Biblical Conflict Resolution

Matthew 18:15-20 provides a unique model for handling conflict within the church. Christians throughout the ages have adapted this teaching of Jesus to fit all different kinds of circumstances and issues. The Methodist church actually has a “Matthew 18” sort of method for conflict resolution. Churches are required to have a pastor (or staff) relations committee, with lay leaders handling concerns with a pastor. If the issue develops into a more substantial conflict, then the district and conference often step in to resolve the matter. With a hypothetical conflict with a pastor, you can see how the conflict resolution circle gets “bigger.” First, a small part of the congregation handles a personnel issue. If it isn’t resolved (or if the pastor continues misbehaving), then more people with more authority step in. In the worst offenses and serious violations, conferences may even vote to remove someone from credentialed ministry!

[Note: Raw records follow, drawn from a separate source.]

Calculated properties

bare NiAl(110), Al atom (bonded to O and 2 C, and to Ni of the surface) of intact adsorbed AlMe2(OiPr), coverage 1.08 per nm² / PBEsol ΔSCF on r²SCAN+rVV10 geometries (remark: its lab check passed, but had no case like this) / Al 2p3/2 BE shift from the substrate signal: -0.02 eV
the aqueous equilibrium [Zn(H2O)6]²⁺ + NO3⁻ ⇌ [Zn(NO3)(H2O)5]⁺ + H2O, ligand, in any protonation state: nitrate / LC-ωPBE-D3(BJ)/SMD//B3LYP-D4 with no outer waters (remark: the same calculation in ωB97M-V/SMD missed its lab check; the method's mean absolute error on like measurements is 8.8 log units) / lg K for complex formation at 25 °C: -0.1
amorphous indium-zinc oxide (1:1 In:Zn), Zn atom (bonded to 4 O; 3.69 Å from the defect) at an O vacancy (charge 0; the missing O was bonded to 2 In and 3 Zn; nearest metals Zn at 1.7 Å, In at 2.0 Å, Zn at 2.2 Å, Zn at 2.6 Å and In at 2.6 Å) / r²SCAN (remark: not checked against measurements; a learned potential made the glass; with the core hole its sign may differ) / initial-state zinc 1s core-electron binding energy minus its mean value in the film without defects: -0.14 eV / initial-state zinc 1s core-electron binding energy minus that of the same atom without the defect: -0.04 eV
a-SiBCN containing 8 at.% H (Si<sub>28</sub>B<sub>24</sub>N<sub>54</sub>C<sub>8</sub>H<sub>10</sub> cell), reaction B-N + H2O → B-OH + H-N of one molecule with one B-N bond, one 1.45 Å bond, chosen for its low-lying saddle point, between the attacked B (bonded to 3 N) and the leaving N (bonded to 1 H and 2 B, at 104° and 118° to the bond) / PBE0-D3(BJ) on r²SCAN+rVV10 geometries (remark: barely checked against measurements; the glass is a bond-switching model; other bonds change too; this glass's gap and easiest reactions may be those of defects; probably about 0.2 eV too low, to judge by coupled cluster on molecules; includes the molecule's move from another atom, where it may react more easily; the attacked bond doesn't fully break) / ΔE‡ relative to the molecule's lowest minimum beside the bond: 0.95 eV
α-quartz SiO<sub>2</sub> in #154, Be-on-Si substitution (BeSi) / r²SCAN (remark: the spin is unsure; this charge state isn't settled) / Be site-projected magnetic moment inside the PAW augmentation sphere, defect charge 0: -0.03 Bohr magnetons
YNi<sub>2</sub>Ge<sub>2</sub> in #139 / r²SCAN + SOC (remark: not checked against measurements) / Sharvin conductance per unit area through the (001) plane: 0.707 ×10¹⁵ S/m² / Sharvin conductance per unit area through the (100) plane: 0.618 ×10¹⁵ S/m² / Sharvin conductance per unit area through the (110) plane: 0.601 ×10¹⁵ S/m² / Sharvin conductance per unit area through the (101) plane: 0.661 ×10¹⁵ S/m² / Sharvin conductance per unit area through the (111) plane: 0.627 ×10¹⁵ S/m² / ⟨G/A⟩ in the ballistic limit, averaged over all plane normals: 0.667 ×10¹⁵ S/m²
wurtzite-type AlN doped with silicon on 2.08% of the cation sites and carbon on 2.08% of the anion sites, unstressed, disorder represented by a single Al<sub>47</sub>SiCN<sub>47</sub> quasirandom cell / r²SCAN / c-axis longitudinal acoustic velocity with piezoelectric stiffening: 11.21 km s⁻¹
a free-standing (001) film of 5 cation layers cut from non-polar orthorhombic (Pbcn) HfO2, indexed on a 4.9 × 5.7 × 5.2 Å cell, bare / one-shot HSE06 on r²SCAN+rVV10 orbitals and geometries (remark: not checked against measurements) / γ<sub>surf</sub> (mean of both faces): 1.66 J m⁻² / total energy relative to the bulk m-phase (P21/c): 644.9 meV per cation / parent bulk phase energy with the monoclinic (P21/c) bulk set to zero: 65.4 meV per cation
P in place of one W atom 4.6 Å below the W(100) surface / r²SCAN+rVV10 on rescaled rev-vdW-DF2 geometries (remark: the same calculation in rev-vdW-DF2 missed its lab check on pure metals) / substitutional incorporation energy (P source: gaseous PH<sub>3</sub> minus 3/2 H<sub>2</sub>, W sink: crystalline W): 1.82 eV
reaction H<sub>2</sub>O + [SiH<sub>2</sub>(BH<sub>3</sub>)(SiH<sub>2</sub>OH)]⁻ → SiH<sub>2</sub>(OH)<sub>2</sub> + [SiH<sub>3</sub>(BH<sub>3</sub>)]⁻ in aqueous solution, non-ionized species at 1 mol·L⁻¹ in pure water, solvent not modeled explicitly / ωB97M-V/C-PCM//B3LYP-D4 (remark: checked against only a few measurements) / reaction Gibbs energy Δ<sub>r</sub>G at 25 °C: -118.2 kJ/mol
gas-phase reaction GaF3(NHMe2) → GaF3 + HNMe2 / a collision-limit estimate on CCSD(T)//PBE0-D3(BJ) (remark: not checked against measurements) / log10 of an upper bound on the high-pressure rate constant in s⁻¹ at 200 °C: -2.1 / log10 of an upper bound on the high-pressure rate constant in s⁻¹ at 300 °C: 1.4 / log10 of an upper bound on the high-pressure rate constant in s⁻¹ at 400 °C: 3.9
hydrogen interstitial close to the amorphous HfO<sub>2</sub>/amorphous InGa<sub>3</sub>Zn<sub>2</sub>O<sub>8</sub> interface, site in a-InGa<sub>3</sub>Zn<sub>2</sub>O<sub>8</sub> at 1.4 Å from interface no. 1, bound to 1 O in the +1 state and to 1 In plus 1 Zn in the -1 state / HISS (remark: one site in one model; a metastable level in HSE06; includes a wider rearrangement of the stack; the same calculation in HSE06 missed its lab check) / thermodynamic charge-state transition energy (0/-1) measured from the valence band top of amorphous InGa<sub>3</sub>Zn<sub>2</sub>O<sub>8</sub>: 2.23 eV
amorphous InGaZnO4, In atom (bonded to 6 O; 3.35 Å from the defect) at an O vacancy holding one H (charge -1; as H on metal; the missing O was bonded to 2 In, 1 Ga and 1 Zn; nearest metals Zn at 1.6 Å, Ga at 2.2 Å, In at 2.4 Å, Ga at 3.1 Å and In at 3.3 Å) / HSE06 on r²SCAN geometries (remark: such values missed their lab check, which had only other elements; a learned potential made the glass; metals trap two of the electrons, and in HSE06 such forms are almost never as stable as charge +1) / ¹¹⁵In quadrupolar coupling constant C_Q: -247 MHz
beta-Si<sub>3</sub>N<sub>4</sub> in #176, C-on-Si substitution (CSi), charge 0, atom: N with 3 Si at 1.72 to 1.73 Å, 3.2 Å from the defect / HSE06 ΔSCF on r²SCAN geometries (remark: such values missed their lab check) / N 1s BE shift referenced to the same crystallographic site in the pristine host: -0.13 eV / N 1s core-level binding energy shift relative to the average over N sites in the perfect crystal: -0.03 eV
isolated N⁰–Na⁰ atom pair, ΔE = E<sub>pair</sub> − ΣE_atom, lowest electronic state identified / scalar-relativistic CCSD(T) (remark: not checked against measurements) / E<sub>int</sub> at R = 0.7 Å: 73.03 eV / E<sub>int</sub> at R = 0.8 Å: 45.26 eV / E<sub>int</sub> at R = 0.9 Å: 29.59 eV / E<sub>int</sub> at R = 1 Å: 20.16 eV / E<sub>int</sub> at R = 1.1 Å: 14.03 eV / E<sub>int</sub> at R = 1.2 Å: 9.798 eV
gas-phase reaction e + VF → F⁺ + V + 2e / B2GP-PLYP-D3(BJ)//ωB97X-D3(BJ) (remark: not checked against measurements; a ground state's spin is unsure) / thermodynamic threshold energy at 0 K: 22.84 eV
a C dangling bond (backed by three Si) near the interface of SiO2 on the polar faces of 4H-SiC, 0.8 Å into the 4H-SiC from interface 2, the C face, (000-1), of 4H-SiC against SiO2, total charge -1, reaction: C-H + H in a bond of the channel → bare C + H2 / HISS + transition-state theory with a kT/h prefactor (remark: one path at one site in one model; the bonds that change differ from those named; an end point may not be fully relaxed; more than one step, with one saddle converged; the reactants have a lower arrangement; the same calculation in HSE06 missed its lab check) / log10 of the zero-point-energy-corrected forward reaction frequency in Hz (s⁻¹) at 125 °C: 3.8 / log10 of the zero-point-energy-corrected forward reaction frequency in Hz (s⁻¹) at 400 °C: 7.8
amorphous 1:1:2 indium-gallium-zinc oxide, O atom (bonded to 2 In and 2 Zn; 3.76 Å from the defect) at interstitial H (charge +1; as a hydroxyl; nearest metals Ga at 2.4 Å, Zn at 2.5 Å, Zn at 2.6 Å, Zn at 2.8 Å and Ga at 2.9 Å) / r²SCAN (remark: not checked against measurements; a learned potential made the glass; without the cell's charged background, about 0.2 eV higher per unit of positive charge; with the core hole its sign may differ) / initial-state oxygen 1s core-electron binding energy minus its mean value in the film without defects: -0.06 eV / initial-state oxygen 1s core-electron binding energy minus that of the same atom without the defect: 0.03 eV
solid Zr(C7H7)(C5H4Me) (C7H7 has SMILES C1=CC=C[CH-]C=C1), crystal of discrete molecules packed in P21/c, 4 f.u. in the primitive cell / PBE0-D4//rev-vdW-DF2 (remark: the same calculation in rev-vdW-DF2 missed its lab check on differences between like compounds) / static sublimation energy without vibrational contributions: 91.2 kJ/mol / Δ<sub>sub</sub>H at 298 K: 85.5 kJ/mol / change in D4 dispersion energy on sublimation (static, gas minus crystal): 91.4 kJ/mol
IrH(PF<sub>3</sub>)<sub>2</sub> on the mixed aluminum/iridium-terminated IrAl (110) surface / rev-vdW-DF2 (remark: this method missed its lab check) / formation energy ΔE<sub>f</sub> with respect to solid iridium and gaseous HF, PH<sub>3</sub> and H<sub>2</sub>: -5.50 eV
amorphous Al<sub>2</sub>O<sub>3</sub> with 7.2 OH/nm², reaction SiMe(NMe2)3 → SiMe(NMe2)2* + NMe2* (SiMe(NMe2)3 = tris(dimethylamino)(methyl)silane), 1.11 nm² supercell, gas pressure 10 Pa / transition-state theory on ωB97M-V//r²SCAN+rVV10 (remark: r2SCAN+rVV10 missed its lab check on sticking probabilities; a lower path may exist; one patch of a glass that a learned potential made; the slab has a lower form; with estimated vibrations) / log10(k/s⁻¹) from the adsorbed state at 250 °C: -5.6
the reaction HI* → H* + I* on Co/Si-terminated CoSi(100) / harmonic transition-state theory on r²SCAN+rVV10//rev-vdW-DF2 (remark: the same calculation in rev-vdW-DF2 missed its lab check on barriers; the saddle is mainly another motion than the bond's breaking; the slab's lower magnetic state isn't used) / 200 °C forward rate constant, log10(k/s⁻¹): 11.4 / 300 °C forward rate constant, log10(k/s⁻¹): 11.5 / 400 °C forward rate constant, log10(k/s⁻¹): 11.6 / log₁₀(k_−1/s⁻¹), reverse step, per site with θ = 1 for each reacting adsorbate, T = 300 °C: 2.3 / base-10 logarithm of the reactive sticking coefficient at 300 °C: 0.0
Hf in #194, Cu diffusing interstitially / r²SCAN (remark: this method missed its lab check; a lower path may be missing) / highest saddle-point energy relative to the substitutional solute: 1.94 eV
B-doped wurtzite Al<sub>0.75</sub>Sc<sub>0.25</sub>N with B on 8.33% of cation sites, (0001) film, 0% epitaxial strain, one Al<sub>32</sub>Sc<sub>12</sub>B<sub>4</sub>N<sub>48</sub> SQS supercell / r²SCAN (remark: not checked against measurements) / κ<sub>⊥</sub> (static, perpendicular to c, fixed strain): 9.72 / low-frequency dielectric constant for E ∥ c, clamped cell: 12.16
hexagonal BN, H interstitial (H<sub>i</sub>), at the measured lattice, charge -1, atom: B with 1 H at 1.21 Å and 3 N at 1.54 Å, 1.2 Å from the defect / HSE06 ΔSCF on r²SCAN geometries (remark: such values missed their lab check, which had only other elements) / ΔBE(B 1s) vs. defect-free bulk: -2.80 eV
Si<sub>4</sub>O<sub>5</sub>N<sub>2</sub> (amorphous), one Ne atom, passing through a ring of 7 Si, 3 N and 4 O at one periodic cell's bottleneck, centred 2.17 Å from the nearest atom of the undisturbed structure, closest contact 2.34 Å between Ne of the gas and O of the glass / r²SCAN+rVV10 (remark: a learned potential made the glass; the top is approximate, as no saddle converged) / hop length d over the migration barrier: 3.7 Å / max net atomic shift over the hop (glass atoms only): 0.4 Å / ΔE‡ for that one hop from the shallower to the deeper site (coarser settings): 0.03 eV / diffusion barrier of that individual hop from its more stable site, with coarser settings: 0.81 eV
vapor-phase conversion of AlCl3 to Al(N(CH3)2)Cl2 by ligand exchange with SiH3N(CH3)2 (byproduct SiH3Cl) / PW6B95-D3(BJ)//ωB97X-D3(BJ) (remark: not checked against measurements) / ΔH of reaction at 298 K: 9.5 kJ/mol
reaction Ni(tmeda)* → Ni* + tmeda* on Ni/Si-terminated NiSi(111), tmeda: tetramethylethylenediamine / optB88-vdW//rev-vdW-DF2 (remark: this method puts whole depositions too far uphill) / reaction energy for separately adsorbed reactants and products: 0.45 eV
amorphous 1:3:6 indium-gallium-zinc oxide, O atom (bonded to 2 Ga and 2 Zn; 2.79 Å from the defect) at interstitial H (charge +1; as a hydroxyl; nearest metals Ga at 2.3 Å, Zn at 2.5 Å, In at 2.6 Å, In at 2.9 Å and Ga at 2.9 Å) / HSE06 on r²SCAN geometries (remark: such values missed their lab check; a learned potential made the glass) / ¹⁷O quadrupolar coupling constant C_Q: 3.10 MHz
Σ37 (743)[-111] symmetric tilt grain boundary in fcc Rh / LAK + Landauer transport (remark: the same calculation in r2SCAN missed its lab check) / RA: 0.394 fΩ m² / electron reflection coefficient R (mean): 47.9 % / G/A (Landauer): 1.215 ×10¹⁵ S/m²
Co(PF3)3 adsorbed on Si-terminated CoSi2(111) / rev-vdW-DF2 (remark: this method missed its lab check) / formation energy ΔE<sub>f</sub> with respect to solid cobalt and gaseous HF, PH<sub>3</sub> and H<sub>2</sub>: -6.87 eV
initially clean monoclinic ZrO<sub>2</sub>(-111) with 5.3 O per nm² each replaced by 2 Cl, cell area 1.33 nm² / rev-vdW-DF2//r²SCAN+rVV10 (remark: a rebuilt layer, which a real surface needn't reach) / shift of the vacuum level from the unmodified surface, relative to the potential deep in the slab: 2.12 eV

Overall, I believe Matthew 18 provides several general guidelines for Christians to follow. I think Christians sometimes get themselves into a pickle if they take these words literally without thinking about their own personal, unique context. Do you literally have to always bring a couple friends to “call out” someone? Do you have to have a “church trial” if someone doesn’t repent? If you ask me, it depends on the situation. I think Jesus provides a great outline of conflict resolution values, but we must always discern what is appropriate to do.

For instance, if someone who has wronged you is not a Christian, chances are that talking about the bible and the “Matthew 18 way” will do little good. They simply do not value what you might value and speak a completely different language than that of the kingdom God. Seek resolution in another sort of way, instead of bringing them to church to be confronted!

If someone is in an abusive relationship, I do not recommend bringing “one or two” other people along, much less the entire church to that family’s house. Many times, abusers will be able to manipulate their way out of a dicey situation. They might appear repentant on the outside or even minimize the wrong done. Then they often go back to harming the victim afterwards. The “spirit” of the Matthew 18 law, I would argue, would be that if you are suffering abuse, you need to remove yourself from that situation entirely. Hopefully through professional help (for both abused and abuser), then that relationship will mend. Matthew 18 does not teach that you should get yourself hurt time and time again. It teaches that we ought to have resolution to our personal problems and woes. For abuse victims, a positive resolution means no more abuse.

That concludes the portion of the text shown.